- _Work request_
In the data below, the answer is the run of lines from the line containing "HSE predicts that cubic" through the line containing "GGA-PBEsol gives Ta2Nb5", both included; print it exactly and nothing else.

- _Given information_
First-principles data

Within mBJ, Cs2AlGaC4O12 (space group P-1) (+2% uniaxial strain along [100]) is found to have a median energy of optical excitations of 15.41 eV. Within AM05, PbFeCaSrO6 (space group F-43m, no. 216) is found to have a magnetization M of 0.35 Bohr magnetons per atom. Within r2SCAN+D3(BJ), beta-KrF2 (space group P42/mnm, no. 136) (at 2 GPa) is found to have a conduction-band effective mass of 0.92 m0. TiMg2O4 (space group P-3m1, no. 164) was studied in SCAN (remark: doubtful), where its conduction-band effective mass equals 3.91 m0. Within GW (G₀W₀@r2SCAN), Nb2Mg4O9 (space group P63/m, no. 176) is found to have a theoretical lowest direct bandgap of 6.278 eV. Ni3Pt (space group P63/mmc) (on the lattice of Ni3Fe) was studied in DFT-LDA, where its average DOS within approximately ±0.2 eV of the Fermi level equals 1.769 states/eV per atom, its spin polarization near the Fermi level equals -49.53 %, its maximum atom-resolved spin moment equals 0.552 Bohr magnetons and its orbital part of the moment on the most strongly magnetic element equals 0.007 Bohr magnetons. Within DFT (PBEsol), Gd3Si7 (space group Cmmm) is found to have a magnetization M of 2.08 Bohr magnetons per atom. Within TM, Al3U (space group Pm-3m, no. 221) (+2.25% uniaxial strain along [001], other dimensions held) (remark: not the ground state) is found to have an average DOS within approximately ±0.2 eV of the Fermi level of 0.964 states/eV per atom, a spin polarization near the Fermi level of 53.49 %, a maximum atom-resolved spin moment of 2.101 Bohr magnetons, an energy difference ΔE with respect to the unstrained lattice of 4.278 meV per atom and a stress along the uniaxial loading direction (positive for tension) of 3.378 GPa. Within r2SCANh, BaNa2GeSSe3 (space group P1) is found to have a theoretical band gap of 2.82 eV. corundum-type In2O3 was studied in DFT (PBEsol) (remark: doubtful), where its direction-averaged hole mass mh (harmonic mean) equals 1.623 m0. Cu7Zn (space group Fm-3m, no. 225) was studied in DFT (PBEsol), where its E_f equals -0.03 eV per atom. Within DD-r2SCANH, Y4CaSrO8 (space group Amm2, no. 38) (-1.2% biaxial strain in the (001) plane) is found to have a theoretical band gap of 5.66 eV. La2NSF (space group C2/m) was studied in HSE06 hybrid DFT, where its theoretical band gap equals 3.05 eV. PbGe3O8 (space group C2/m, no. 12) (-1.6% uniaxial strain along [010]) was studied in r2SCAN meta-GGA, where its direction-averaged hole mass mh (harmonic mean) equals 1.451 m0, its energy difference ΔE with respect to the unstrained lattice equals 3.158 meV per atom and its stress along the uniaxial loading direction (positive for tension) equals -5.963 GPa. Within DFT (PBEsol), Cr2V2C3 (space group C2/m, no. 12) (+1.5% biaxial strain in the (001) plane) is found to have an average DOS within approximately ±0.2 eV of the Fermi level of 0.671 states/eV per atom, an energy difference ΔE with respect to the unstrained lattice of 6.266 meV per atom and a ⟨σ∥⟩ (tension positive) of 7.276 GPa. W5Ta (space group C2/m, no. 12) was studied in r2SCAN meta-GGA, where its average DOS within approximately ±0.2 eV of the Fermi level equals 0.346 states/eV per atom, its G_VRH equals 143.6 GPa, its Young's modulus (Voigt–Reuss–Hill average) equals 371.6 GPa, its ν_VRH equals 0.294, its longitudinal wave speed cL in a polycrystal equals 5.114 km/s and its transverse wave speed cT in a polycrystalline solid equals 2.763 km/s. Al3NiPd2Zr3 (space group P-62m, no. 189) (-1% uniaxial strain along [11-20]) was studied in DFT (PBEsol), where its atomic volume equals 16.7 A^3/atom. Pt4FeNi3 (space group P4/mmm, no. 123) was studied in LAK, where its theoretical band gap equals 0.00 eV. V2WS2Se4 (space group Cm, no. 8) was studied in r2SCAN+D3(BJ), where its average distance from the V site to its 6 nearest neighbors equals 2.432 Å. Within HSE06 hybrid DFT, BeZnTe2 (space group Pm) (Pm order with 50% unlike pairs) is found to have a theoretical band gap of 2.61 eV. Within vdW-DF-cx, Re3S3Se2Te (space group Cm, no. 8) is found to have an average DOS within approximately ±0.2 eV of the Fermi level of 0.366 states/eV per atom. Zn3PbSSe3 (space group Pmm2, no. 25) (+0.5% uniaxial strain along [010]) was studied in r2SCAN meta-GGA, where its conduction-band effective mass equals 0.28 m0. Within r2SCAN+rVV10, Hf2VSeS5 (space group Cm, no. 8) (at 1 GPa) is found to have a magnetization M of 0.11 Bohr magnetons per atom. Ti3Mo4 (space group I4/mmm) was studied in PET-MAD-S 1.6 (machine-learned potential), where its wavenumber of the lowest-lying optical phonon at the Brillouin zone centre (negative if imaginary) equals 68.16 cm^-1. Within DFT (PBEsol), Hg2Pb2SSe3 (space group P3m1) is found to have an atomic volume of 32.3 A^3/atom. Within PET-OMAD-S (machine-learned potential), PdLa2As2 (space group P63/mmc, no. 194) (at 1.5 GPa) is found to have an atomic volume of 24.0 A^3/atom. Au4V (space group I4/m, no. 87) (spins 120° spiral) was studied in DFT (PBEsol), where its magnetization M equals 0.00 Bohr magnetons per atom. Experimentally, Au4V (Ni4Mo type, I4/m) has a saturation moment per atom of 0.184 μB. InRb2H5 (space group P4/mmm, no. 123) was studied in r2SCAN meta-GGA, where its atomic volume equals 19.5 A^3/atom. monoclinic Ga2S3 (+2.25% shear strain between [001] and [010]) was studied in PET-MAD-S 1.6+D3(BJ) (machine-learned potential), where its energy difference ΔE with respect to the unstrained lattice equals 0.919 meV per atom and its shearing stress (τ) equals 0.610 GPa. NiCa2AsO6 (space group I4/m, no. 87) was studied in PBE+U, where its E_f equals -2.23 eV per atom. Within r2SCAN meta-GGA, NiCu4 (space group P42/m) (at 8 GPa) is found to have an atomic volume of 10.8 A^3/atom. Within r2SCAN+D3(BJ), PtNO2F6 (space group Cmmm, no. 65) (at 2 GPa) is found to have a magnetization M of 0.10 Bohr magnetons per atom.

==

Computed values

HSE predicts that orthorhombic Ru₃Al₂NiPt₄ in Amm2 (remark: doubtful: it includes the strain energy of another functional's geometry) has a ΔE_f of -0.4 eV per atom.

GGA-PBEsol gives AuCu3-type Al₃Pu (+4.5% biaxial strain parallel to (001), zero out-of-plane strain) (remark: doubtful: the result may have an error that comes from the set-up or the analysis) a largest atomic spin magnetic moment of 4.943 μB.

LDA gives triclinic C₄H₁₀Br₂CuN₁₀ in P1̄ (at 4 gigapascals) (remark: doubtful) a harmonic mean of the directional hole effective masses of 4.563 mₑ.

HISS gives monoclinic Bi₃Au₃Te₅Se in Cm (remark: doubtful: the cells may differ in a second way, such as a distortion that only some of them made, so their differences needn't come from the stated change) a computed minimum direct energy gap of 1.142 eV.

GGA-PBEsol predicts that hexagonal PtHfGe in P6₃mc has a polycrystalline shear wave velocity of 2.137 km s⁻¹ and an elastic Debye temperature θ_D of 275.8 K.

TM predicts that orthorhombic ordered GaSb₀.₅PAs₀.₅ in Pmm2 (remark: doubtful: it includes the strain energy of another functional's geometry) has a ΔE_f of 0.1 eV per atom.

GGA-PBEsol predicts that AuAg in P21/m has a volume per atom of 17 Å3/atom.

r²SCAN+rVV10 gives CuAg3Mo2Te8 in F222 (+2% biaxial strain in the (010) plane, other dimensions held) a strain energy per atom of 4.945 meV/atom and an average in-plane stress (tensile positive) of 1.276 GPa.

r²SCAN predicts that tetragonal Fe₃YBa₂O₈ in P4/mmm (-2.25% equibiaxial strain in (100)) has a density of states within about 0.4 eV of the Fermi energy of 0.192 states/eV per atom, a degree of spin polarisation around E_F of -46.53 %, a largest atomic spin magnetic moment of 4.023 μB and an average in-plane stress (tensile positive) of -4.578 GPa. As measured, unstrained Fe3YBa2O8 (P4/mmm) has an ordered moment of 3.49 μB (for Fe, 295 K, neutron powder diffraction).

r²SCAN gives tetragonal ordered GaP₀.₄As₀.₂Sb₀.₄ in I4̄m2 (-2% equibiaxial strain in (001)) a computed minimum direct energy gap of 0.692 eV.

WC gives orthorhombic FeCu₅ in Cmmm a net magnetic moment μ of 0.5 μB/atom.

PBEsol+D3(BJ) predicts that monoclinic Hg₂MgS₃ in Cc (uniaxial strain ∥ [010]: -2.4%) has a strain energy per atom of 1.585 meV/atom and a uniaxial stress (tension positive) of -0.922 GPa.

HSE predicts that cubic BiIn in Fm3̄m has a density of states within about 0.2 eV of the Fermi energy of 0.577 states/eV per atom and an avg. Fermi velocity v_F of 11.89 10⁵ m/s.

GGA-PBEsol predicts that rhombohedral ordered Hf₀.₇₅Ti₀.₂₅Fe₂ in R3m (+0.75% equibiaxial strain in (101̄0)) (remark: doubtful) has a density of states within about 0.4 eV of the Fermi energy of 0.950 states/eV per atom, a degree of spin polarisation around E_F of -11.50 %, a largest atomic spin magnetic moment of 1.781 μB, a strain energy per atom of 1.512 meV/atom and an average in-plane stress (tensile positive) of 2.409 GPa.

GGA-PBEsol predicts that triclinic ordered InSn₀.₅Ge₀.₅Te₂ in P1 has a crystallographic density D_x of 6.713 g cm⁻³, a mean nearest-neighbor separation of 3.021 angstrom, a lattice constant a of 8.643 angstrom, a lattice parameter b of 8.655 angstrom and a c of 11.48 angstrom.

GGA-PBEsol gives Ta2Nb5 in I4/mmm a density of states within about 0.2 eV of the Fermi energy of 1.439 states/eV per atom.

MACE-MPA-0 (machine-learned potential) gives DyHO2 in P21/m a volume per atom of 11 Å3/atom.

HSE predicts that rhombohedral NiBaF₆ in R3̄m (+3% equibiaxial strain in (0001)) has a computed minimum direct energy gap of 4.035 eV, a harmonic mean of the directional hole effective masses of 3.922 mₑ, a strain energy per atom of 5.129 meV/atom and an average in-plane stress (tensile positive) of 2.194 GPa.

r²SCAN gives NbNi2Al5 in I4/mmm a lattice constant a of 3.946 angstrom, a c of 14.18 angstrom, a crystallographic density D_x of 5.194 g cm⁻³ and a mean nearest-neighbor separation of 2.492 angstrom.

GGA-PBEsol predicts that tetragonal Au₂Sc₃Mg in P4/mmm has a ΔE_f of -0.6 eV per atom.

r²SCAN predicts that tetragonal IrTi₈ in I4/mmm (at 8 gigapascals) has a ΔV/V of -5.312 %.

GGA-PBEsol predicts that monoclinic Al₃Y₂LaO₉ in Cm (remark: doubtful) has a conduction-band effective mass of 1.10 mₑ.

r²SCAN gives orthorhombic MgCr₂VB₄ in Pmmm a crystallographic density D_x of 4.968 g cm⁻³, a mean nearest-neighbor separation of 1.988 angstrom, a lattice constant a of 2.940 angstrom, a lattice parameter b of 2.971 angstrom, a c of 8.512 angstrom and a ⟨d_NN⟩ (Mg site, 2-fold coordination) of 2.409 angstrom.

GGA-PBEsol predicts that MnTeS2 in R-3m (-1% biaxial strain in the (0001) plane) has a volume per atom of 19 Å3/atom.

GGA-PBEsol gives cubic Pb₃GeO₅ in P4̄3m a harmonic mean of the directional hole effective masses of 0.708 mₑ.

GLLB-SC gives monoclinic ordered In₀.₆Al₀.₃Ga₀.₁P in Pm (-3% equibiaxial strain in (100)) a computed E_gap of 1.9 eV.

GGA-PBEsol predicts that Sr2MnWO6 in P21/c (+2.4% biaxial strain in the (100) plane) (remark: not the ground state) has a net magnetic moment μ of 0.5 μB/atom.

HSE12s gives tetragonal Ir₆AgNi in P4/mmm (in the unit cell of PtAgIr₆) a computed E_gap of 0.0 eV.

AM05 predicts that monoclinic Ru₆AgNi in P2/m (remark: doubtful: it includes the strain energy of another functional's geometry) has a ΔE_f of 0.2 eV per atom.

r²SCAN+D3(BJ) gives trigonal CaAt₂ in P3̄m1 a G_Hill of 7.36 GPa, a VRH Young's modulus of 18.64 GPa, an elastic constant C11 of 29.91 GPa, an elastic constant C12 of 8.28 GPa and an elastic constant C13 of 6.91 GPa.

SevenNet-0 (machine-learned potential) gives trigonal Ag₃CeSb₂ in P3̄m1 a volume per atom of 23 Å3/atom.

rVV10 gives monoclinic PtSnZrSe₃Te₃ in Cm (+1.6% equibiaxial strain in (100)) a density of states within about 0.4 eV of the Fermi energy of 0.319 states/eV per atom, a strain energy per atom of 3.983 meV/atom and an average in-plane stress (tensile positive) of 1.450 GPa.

* * *

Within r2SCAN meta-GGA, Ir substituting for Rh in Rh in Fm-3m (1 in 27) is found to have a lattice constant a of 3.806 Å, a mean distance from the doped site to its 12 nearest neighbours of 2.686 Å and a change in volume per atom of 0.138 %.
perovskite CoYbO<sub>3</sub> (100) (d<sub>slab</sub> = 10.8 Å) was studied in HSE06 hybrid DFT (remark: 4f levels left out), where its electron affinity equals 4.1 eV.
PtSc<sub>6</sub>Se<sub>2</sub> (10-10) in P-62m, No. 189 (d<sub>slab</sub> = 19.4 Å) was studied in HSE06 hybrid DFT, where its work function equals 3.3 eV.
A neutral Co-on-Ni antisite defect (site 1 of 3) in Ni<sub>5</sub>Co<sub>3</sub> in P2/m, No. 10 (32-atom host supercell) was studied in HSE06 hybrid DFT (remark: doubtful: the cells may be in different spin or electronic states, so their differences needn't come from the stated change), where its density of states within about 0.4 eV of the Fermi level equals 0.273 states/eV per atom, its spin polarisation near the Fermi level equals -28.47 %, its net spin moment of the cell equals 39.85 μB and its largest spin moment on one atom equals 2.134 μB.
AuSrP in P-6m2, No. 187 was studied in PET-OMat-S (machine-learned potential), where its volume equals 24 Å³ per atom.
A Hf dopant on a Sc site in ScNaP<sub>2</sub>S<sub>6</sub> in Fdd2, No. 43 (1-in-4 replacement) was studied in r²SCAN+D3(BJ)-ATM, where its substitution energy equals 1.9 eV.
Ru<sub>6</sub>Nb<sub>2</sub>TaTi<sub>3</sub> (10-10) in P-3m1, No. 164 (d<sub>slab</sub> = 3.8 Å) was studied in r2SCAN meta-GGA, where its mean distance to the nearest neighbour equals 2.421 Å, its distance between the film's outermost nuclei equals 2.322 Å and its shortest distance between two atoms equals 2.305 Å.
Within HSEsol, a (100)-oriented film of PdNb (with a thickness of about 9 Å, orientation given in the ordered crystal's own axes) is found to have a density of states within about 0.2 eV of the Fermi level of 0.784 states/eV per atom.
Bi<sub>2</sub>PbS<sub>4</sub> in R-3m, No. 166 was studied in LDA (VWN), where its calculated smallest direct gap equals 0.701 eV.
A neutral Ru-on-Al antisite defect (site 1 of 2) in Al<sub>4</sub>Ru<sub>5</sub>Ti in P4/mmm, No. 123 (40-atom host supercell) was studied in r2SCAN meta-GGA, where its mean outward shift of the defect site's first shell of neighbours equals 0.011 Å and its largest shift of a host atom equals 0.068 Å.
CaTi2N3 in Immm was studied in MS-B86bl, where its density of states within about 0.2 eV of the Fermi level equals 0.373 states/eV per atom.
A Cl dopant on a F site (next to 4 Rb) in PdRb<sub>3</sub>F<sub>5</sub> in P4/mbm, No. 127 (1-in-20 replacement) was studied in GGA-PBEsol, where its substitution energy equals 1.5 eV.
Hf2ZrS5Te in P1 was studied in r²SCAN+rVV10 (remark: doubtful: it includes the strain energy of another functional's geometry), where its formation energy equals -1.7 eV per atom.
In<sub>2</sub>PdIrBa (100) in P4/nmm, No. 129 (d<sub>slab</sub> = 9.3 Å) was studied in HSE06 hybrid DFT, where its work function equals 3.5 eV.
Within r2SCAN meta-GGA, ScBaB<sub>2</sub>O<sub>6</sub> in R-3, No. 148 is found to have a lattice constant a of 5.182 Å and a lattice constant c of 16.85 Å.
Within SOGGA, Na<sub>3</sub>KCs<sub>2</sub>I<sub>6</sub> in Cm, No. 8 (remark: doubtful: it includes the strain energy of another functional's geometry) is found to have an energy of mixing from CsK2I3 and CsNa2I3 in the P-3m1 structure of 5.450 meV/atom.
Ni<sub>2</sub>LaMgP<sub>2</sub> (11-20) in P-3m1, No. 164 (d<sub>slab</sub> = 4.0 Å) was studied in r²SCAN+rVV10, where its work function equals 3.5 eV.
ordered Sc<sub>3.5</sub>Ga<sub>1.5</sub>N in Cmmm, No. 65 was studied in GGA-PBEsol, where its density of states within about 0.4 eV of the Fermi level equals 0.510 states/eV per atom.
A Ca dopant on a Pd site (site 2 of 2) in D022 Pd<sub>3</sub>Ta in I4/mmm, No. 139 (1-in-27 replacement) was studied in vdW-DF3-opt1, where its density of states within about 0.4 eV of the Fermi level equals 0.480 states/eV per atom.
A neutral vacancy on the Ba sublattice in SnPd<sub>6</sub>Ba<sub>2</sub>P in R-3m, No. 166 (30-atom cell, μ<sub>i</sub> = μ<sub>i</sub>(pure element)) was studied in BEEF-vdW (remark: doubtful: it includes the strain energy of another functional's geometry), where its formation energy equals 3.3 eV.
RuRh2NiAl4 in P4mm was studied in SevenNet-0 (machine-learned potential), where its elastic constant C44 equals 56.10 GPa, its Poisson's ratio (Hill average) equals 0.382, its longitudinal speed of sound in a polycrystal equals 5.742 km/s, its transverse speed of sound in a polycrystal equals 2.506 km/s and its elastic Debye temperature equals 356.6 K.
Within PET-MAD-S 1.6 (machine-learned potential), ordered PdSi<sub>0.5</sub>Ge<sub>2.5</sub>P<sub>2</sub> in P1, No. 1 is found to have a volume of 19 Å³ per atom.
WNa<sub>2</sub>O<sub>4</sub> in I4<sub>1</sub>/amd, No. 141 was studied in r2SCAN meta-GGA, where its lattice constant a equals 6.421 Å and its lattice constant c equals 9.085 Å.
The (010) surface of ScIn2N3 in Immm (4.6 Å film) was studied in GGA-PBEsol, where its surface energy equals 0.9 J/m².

- _Answer box_
HSE predicts that cubic BiIn in Fm3̄m has a density of states within about 0.2 eV of the Fermi energy of 0.577 states/eV per atom and an avg. Fermi velocity v_F of 11.89 10⁵ m/s.

GGA-PBEsol predicts that rhombohedral ordered Hf₀.₇₅Ti₀.₂₅Fe₂ in R3m (+0.75% equibiaxial strain in (101̄0)) (remark: doubtful) has a density of states within about 0.4 eV of the Fermi energy of 0.950 states/eV per atom, a degree of spin polarisation around E_F of -11.50 %, a largest atomic spin magnetic moment of 1.781 μB, a strain energy per atom of 1.512 meV/atom and an average in-plane stress (tensile positive) of 2.409 GPa.

GGA-PBEsol predicts that triclinic ordered InSn₀.₅Ge₀.₅Te₂ in P1 has a crystallographic density D_x of 6.713 g cm⁻³, a mean nearest-neighbor separation of 3.021 angstrom, a lattice constant a of 8.643 angstrom, a lattice parameter b of 8.655 angstrom and a c of 11.48 angstrom.

GGA-PBEsol gives Ta2Nb5 in I4/mmm a density of states within about 0.2 eV of the Fermi energy of 1.439 states/eV per atom.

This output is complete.